Task description
Give back exactly the lines of the data below, starting with the line that has "Within PET-MAD-S 1.6" and going on through the line that has "substituting for O".

Task input
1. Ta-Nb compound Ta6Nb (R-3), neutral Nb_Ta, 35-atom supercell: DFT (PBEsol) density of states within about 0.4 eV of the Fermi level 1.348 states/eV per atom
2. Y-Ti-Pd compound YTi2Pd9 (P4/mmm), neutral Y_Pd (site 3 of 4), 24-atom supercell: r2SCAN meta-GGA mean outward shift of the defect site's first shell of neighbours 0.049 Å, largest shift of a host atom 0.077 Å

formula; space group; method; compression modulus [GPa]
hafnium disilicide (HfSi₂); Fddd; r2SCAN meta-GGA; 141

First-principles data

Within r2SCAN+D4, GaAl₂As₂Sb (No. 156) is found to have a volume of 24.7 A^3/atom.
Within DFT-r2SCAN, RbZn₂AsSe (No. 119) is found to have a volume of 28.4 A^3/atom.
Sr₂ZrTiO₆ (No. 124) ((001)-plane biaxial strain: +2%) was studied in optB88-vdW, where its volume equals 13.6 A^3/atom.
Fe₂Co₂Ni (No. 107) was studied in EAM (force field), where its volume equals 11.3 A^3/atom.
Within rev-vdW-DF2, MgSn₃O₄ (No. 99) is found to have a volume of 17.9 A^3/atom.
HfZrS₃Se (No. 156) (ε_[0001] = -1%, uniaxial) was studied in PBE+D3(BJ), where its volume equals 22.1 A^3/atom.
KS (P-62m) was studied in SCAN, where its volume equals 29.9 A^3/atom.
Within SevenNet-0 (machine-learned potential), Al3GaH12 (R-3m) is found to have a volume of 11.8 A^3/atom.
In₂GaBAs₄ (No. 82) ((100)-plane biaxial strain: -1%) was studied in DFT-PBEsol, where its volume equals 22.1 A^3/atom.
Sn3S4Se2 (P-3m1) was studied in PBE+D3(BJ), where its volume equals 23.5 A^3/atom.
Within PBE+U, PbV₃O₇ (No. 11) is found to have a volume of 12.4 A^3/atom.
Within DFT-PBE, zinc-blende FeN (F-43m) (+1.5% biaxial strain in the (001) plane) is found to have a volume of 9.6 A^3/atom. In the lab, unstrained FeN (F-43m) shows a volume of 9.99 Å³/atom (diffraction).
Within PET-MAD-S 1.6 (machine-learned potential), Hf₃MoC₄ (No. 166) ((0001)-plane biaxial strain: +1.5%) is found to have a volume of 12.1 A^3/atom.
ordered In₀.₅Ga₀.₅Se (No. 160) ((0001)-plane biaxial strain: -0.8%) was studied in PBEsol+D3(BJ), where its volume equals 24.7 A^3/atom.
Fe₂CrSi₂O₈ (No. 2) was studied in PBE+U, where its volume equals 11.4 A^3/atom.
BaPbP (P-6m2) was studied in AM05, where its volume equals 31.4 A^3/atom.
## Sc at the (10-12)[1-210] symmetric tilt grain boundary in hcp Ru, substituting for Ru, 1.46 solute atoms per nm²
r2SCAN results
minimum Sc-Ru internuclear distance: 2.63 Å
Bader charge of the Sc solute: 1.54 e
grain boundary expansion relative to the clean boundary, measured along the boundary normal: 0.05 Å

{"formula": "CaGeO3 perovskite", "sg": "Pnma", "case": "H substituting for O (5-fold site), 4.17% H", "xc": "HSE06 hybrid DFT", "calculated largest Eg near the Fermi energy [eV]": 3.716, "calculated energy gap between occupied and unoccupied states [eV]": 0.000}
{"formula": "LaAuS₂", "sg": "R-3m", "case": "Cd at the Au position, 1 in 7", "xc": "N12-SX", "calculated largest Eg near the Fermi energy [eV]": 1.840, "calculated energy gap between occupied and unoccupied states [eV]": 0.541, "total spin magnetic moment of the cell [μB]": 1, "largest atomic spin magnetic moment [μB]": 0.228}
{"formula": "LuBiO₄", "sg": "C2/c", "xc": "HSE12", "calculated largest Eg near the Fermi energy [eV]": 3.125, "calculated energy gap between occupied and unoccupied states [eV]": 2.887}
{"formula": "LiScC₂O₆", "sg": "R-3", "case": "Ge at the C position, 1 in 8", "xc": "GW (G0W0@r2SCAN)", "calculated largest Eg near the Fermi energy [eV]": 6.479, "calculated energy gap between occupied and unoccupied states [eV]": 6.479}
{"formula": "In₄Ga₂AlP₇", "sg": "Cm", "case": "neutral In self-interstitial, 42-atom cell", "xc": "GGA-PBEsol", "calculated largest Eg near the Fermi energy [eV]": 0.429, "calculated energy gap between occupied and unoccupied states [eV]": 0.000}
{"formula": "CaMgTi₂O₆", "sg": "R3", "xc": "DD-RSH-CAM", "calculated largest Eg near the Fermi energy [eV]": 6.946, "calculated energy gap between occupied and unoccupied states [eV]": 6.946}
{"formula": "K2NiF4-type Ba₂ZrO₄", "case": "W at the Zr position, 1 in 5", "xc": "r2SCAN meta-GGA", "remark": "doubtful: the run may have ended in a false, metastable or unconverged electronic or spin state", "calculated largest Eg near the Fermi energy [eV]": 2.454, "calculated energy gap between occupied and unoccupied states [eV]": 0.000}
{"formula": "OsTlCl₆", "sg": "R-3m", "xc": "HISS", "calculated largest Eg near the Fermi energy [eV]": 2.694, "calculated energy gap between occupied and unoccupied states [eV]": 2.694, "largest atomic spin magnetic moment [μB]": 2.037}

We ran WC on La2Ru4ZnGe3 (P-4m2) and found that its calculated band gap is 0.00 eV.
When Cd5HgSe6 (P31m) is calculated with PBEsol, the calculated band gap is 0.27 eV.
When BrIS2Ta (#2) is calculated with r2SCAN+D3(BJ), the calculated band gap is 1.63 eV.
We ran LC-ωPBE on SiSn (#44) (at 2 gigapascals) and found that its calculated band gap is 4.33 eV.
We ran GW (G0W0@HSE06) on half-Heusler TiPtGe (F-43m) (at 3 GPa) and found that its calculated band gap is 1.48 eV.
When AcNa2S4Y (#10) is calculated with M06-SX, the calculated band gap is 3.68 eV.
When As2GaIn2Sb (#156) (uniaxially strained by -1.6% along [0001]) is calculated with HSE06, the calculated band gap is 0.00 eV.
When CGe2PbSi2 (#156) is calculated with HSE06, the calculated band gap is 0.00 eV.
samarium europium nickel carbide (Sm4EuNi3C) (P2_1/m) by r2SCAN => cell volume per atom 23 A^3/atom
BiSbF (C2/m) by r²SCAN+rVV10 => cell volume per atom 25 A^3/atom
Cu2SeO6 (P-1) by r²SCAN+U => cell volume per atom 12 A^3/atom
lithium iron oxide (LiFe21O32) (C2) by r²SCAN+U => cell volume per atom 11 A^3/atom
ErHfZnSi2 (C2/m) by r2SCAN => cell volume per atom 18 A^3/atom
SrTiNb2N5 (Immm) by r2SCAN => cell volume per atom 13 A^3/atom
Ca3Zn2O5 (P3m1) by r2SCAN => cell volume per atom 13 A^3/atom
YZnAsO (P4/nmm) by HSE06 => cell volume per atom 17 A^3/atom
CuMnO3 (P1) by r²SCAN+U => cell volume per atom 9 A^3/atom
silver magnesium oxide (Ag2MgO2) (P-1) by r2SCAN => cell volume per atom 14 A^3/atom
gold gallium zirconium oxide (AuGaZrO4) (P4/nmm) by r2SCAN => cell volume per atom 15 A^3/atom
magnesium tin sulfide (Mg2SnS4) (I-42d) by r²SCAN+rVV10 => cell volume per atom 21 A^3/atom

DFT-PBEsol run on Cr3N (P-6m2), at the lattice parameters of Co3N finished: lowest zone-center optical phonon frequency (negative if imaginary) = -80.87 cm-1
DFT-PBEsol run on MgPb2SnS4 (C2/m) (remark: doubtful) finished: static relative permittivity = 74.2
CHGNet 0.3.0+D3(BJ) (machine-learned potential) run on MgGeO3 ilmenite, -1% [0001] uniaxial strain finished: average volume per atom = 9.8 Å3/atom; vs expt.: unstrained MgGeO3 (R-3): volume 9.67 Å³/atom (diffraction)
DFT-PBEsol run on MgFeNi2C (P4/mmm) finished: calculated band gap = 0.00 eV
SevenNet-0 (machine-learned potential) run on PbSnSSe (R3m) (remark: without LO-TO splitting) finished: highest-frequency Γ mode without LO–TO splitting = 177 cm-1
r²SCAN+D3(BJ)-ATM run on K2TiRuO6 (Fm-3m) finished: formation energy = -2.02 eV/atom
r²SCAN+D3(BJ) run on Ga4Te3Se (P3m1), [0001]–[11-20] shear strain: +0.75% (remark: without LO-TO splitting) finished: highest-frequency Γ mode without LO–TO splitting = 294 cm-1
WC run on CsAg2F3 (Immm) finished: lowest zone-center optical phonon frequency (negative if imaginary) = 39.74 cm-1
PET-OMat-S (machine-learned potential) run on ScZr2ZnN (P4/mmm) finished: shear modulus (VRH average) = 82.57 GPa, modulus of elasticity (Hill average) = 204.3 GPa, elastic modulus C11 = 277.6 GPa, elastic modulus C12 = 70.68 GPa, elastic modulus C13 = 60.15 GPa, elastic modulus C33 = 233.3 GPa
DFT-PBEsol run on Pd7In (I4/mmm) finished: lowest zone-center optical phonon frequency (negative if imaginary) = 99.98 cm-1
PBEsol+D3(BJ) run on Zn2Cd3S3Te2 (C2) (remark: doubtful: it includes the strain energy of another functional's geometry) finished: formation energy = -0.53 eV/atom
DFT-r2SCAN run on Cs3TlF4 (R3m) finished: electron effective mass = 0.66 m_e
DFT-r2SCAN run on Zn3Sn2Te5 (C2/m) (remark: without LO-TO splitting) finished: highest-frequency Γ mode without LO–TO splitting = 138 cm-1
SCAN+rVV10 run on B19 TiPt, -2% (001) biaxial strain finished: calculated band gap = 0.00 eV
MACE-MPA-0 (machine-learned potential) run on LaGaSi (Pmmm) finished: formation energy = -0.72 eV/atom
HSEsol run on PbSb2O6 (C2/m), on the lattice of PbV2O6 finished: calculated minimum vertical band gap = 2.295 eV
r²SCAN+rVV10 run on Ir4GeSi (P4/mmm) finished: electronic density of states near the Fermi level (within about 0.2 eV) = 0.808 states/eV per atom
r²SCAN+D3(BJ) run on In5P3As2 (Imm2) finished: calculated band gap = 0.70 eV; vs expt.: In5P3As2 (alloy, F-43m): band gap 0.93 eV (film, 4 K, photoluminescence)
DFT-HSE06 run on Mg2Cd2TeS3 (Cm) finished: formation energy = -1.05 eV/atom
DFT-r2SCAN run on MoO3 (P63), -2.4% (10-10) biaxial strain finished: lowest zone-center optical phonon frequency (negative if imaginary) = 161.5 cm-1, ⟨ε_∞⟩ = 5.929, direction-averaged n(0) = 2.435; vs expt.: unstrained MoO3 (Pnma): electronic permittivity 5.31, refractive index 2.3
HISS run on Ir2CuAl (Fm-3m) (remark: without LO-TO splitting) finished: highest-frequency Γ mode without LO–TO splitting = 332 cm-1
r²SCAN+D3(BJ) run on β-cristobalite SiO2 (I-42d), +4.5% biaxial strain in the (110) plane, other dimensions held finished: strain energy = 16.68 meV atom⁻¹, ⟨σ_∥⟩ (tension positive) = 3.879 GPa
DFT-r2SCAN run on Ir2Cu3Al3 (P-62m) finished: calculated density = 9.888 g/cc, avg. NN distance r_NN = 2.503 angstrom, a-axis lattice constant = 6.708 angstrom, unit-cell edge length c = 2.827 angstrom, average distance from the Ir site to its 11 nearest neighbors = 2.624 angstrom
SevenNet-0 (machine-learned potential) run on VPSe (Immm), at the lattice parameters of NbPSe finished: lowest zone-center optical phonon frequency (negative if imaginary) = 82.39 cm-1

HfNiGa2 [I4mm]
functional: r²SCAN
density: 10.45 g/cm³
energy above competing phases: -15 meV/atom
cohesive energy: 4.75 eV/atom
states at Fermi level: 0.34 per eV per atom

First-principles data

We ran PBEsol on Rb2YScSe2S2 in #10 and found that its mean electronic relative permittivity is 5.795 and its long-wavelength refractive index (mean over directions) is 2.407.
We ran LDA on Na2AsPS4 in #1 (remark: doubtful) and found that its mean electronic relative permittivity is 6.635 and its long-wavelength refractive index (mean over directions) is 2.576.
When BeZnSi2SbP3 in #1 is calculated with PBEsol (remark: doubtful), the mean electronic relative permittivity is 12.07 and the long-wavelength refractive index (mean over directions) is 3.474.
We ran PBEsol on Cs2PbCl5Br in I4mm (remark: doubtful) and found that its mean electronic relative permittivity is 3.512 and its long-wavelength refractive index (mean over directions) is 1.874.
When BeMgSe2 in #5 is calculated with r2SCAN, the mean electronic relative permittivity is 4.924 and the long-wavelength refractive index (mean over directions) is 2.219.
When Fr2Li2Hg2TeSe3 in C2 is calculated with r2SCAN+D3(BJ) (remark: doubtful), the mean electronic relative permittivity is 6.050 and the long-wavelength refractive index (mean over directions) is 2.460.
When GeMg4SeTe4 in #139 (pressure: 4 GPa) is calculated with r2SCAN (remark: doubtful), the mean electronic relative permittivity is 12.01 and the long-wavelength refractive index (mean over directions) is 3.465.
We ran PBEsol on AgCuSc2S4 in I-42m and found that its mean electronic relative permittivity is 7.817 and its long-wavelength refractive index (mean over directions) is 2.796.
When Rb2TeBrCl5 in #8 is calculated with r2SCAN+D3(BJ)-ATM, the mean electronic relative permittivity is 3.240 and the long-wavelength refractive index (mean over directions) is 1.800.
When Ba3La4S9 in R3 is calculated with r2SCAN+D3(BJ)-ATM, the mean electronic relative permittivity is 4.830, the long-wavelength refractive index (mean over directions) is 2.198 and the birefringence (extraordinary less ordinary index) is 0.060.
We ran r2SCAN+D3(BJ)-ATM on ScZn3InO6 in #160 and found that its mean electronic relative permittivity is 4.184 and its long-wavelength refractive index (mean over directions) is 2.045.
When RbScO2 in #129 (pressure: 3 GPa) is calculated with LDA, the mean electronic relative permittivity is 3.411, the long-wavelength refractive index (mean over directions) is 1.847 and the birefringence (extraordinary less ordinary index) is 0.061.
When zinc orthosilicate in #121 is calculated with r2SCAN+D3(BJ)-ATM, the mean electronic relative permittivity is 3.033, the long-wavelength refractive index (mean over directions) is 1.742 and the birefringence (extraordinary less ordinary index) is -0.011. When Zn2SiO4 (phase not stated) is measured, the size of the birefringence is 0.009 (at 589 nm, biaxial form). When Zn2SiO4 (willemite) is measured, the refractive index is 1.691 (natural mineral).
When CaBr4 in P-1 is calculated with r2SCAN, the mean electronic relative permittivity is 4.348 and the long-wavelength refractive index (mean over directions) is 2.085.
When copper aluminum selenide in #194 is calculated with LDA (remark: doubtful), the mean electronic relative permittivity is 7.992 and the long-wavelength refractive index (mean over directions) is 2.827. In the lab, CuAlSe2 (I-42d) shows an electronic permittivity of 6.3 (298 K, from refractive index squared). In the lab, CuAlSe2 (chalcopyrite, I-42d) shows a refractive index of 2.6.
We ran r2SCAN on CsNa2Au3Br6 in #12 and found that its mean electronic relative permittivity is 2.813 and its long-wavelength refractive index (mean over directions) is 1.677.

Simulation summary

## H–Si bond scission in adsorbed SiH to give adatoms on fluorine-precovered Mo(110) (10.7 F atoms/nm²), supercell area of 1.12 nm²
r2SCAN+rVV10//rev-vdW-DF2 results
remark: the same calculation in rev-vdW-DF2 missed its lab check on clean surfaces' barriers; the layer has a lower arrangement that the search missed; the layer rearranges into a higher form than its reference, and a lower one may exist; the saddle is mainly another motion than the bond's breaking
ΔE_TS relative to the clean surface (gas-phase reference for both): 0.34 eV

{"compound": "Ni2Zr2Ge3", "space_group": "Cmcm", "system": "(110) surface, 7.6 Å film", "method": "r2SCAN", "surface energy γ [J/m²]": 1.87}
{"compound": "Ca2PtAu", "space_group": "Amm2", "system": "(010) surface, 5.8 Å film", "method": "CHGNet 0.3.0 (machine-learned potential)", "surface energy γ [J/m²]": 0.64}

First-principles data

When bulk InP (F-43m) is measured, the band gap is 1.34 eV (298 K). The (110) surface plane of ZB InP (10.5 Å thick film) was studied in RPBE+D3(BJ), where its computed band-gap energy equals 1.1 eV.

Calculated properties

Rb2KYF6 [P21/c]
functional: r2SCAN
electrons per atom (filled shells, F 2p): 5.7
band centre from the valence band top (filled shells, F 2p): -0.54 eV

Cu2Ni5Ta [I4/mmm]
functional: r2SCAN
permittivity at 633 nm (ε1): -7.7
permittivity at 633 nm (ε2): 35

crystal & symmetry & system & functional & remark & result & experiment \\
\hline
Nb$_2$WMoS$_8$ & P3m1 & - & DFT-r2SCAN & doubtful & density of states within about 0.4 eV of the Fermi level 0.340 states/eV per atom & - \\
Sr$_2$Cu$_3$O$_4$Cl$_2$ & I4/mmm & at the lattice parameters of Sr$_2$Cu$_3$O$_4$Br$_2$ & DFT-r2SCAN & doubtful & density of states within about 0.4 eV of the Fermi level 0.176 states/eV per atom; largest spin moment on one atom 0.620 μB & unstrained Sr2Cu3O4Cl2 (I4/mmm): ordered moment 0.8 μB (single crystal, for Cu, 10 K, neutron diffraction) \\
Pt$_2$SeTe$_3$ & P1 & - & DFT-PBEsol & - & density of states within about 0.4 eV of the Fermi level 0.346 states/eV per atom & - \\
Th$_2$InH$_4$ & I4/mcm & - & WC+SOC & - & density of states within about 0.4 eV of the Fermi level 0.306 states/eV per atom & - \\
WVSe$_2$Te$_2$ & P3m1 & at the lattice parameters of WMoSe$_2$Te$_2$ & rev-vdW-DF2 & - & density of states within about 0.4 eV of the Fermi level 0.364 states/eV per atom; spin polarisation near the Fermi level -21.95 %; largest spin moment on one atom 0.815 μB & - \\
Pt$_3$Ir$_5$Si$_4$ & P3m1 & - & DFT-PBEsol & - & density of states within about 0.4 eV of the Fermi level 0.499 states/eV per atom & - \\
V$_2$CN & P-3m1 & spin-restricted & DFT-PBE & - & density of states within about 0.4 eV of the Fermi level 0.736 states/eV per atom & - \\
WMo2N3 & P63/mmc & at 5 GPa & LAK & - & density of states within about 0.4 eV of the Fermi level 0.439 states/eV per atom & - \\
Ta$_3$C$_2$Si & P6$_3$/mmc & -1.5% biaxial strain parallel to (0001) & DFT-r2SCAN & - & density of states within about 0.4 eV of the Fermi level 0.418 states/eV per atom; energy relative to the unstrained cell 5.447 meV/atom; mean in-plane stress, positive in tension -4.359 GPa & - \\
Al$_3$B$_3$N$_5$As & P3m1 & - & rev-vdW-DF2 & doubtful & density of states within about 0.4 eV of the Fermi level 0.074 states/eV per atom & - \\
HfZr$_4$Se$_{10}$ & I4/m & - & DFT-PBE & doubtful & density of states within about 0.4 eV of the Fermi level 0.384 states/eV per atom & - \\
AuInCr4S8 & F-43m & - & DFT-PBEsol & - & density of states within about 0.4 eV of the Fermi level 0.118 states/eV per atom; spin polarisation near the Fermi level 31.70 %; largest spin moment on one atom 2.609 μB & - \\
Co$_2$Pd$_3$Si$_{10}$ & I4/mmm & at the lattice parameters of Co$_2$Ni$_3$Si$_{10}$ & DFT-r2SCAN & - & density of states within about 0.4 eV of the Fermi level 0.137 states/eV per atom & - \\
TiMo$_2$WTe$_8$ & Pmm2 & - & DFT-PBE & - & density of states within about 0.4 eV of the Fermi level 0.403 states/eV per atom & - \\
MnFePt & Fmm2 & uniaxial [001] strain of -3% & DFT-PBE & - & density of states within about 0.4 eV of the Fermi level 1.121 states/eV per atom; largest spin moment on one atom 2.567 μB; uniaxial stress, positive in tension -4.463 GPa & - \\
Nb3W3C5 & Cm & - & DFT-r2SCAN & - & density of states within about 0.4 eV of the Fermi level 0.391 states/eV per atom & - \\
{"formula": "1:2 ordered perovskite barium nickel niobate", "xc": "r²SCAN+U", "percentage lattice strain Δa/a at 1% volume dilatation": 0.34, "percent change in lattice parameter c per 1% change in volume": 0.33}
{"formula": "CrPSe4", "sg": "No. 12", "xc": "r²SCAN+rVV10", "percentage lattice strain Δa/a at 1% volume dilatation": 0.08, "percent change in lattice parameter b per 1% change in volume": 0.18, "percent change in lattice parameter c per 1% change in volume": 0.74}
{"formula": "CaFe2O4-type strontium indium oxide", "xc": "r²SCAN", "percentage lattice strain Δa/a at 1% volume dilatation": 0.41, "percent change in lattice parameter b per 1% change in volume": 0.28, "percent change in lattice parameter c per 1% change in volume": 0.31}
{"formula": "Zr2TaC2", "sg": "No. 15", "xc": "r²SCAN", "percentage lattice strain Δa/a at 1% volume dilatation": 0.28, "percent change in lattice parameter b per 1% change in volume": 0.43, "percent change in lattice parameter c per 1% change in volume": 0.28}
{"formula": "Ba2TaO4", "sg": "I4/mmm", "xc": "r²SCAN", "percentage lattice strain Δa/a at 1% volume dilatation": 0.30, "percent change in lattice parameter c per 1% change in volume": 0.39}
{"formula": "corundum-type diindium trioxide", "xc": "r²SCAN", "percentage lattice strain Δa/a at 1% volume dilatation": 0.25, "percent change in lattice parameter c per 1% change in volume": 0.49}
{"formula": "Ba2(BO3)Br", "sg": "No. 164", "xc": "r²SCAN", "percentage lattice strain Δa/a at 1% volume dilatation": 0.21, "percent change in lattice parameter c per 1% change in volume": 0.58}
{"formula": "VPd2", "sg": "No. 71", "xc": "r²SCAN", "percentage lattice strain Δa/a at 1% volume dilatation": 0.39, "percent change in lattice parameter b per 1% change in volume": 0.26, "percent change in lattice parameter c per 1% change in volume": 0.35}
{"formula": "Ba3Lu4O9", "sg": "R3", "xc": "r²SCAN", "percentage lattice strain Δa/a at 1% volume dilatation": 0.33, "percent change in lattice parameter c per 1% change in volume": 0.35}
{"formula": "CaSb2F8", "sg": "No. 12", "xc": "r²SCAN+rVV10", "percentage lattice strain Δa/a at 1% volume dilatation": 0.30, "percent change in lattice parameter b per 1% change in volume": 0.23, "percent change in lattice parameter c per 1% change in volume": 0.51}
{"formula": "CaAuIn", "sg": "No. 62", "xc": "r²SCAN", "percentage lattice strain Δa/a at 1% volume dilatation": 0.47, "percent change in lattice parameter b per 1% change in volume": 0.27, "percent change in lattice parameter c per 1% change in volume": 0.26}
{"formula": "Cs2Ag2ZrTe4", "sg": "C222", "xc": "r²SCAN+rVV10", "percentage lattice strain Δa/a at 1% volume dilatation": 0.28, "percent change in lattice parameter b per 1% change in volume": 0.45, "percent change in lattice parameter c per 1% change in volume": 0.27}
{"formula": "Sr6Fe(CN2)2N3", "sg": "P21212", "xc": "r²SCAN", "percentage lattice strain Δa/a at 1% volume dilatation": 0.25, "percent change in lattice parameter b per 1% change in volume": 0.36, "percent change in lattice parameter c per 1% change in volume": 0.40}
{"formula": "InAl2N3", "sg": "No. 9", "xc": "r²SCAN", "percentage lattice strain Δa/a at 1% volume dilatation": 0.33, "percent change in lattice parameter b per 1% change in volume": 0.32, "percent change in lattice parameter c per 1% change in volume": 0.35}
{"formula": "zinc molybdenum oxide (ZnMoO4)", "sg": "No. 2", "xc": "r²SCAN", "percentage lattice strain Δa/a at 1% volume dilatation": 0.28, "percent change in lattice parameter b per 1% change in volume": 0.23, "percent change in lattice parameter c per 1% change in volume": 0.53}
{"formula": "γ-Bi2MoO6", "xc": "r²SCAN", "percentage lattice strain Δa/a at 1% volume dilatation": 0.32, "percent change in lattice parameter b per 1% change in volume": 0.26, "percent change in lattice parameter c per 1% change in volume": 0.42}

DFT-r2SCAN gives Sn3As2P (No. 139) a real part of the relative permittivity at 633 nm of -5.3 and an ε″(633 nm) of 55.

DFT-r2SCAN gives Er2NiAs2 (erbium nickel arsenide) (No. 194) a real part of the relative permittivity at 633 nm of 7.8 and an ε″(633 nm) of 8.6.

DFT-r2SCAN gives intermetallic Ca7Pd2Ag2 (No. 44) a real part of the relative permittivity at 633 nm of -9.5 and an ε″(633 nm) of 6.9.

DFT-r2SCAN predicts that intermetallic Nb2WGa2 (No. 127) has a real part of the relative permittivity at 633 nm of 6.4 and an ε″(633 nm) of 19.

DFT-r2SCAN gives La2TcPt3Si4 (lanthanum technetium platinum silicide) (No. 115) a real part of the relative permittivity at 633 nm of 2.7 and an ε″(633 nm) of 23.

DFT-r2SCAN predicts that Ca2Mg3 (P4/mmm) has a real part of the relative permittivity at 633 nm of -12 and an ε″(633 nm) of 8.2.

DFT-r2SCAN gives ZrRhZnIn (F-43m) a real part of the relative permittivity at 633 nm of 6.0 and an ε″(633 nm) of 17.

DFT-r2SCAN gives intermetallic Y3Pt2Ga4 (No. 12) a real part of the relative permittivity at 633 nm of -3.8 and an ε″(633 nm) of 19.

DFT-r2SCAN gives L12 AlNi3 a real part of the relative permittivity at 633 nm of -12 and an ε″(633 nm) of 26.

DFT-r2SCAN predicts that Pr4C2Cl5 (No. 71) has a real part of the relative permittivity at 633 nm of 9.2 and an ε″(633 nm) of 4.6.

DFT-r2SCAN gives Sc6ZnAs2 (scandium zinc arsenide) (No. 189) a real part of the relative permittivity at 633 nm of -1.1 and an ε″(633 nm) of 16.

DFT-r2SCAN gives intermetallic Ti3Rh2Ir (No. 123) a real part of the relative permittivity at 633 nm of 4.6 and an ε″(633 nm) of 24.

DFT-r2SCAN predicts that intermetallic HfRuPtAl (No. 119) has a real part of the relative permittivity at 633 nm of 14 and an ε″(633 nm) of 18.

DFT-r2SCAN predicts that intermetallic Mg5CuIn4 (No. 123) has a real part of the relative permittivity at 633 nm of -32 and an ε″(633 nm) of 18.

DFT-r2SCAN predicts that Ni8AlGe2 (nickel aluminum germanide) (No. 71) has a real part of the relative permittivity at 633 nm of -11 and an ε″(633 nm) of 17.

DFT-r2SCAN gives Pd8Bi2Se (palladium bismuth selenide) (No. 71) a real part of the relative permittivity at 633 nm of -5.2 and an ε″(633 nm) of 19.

Answer section
Within PET-MAD-S 1.6 (machine-learned potential), Hf₃MoC₄ (No. 166) ((0001)-plane biaxial strain: +1.5%) is found to have a volume of 12.1 A^3/atom.
ordered In₀.₅Ga₀.₅Se (No. 160) ((0001)-plane biaxial strain: -0.8%) was studied in PBEsol+D3(BJ), where its volume equals 24.7 A^3/atom.
Fe₂CrSi₂O₈ (No. 2) was studied in PBE+U, where its volume equals 11.4 A^3/atom.
BaPbP (P-6m2) was studied in AM05, where its volume equals 31.4 A^3/atom.
## Sc at the (10-12)[1-210] symmetric tilt grain boundary in hcp Ru, substituting for Ru, 1.46 solute atoms per nm²
r2SCAN results
minimum Sc-Ru internuclear distance: 2.63 Å
Bader charge of the Sc solute: 1.54 e
grain boundary expansion relative to the clean boundary, measured along the boundary normal: 0.05 Å

{"formula": "CaGeO3 perovskite", "sg": "Pnma", "case": "H substituting for O (5-fold site), 4.17% H", "xc": "HSE06 hybrid DFT", "calculated largest Eg near the Fermi energy [eV]": 3.716, "calculated energy gap between occupied and unoccupied states [eV]": 0.000}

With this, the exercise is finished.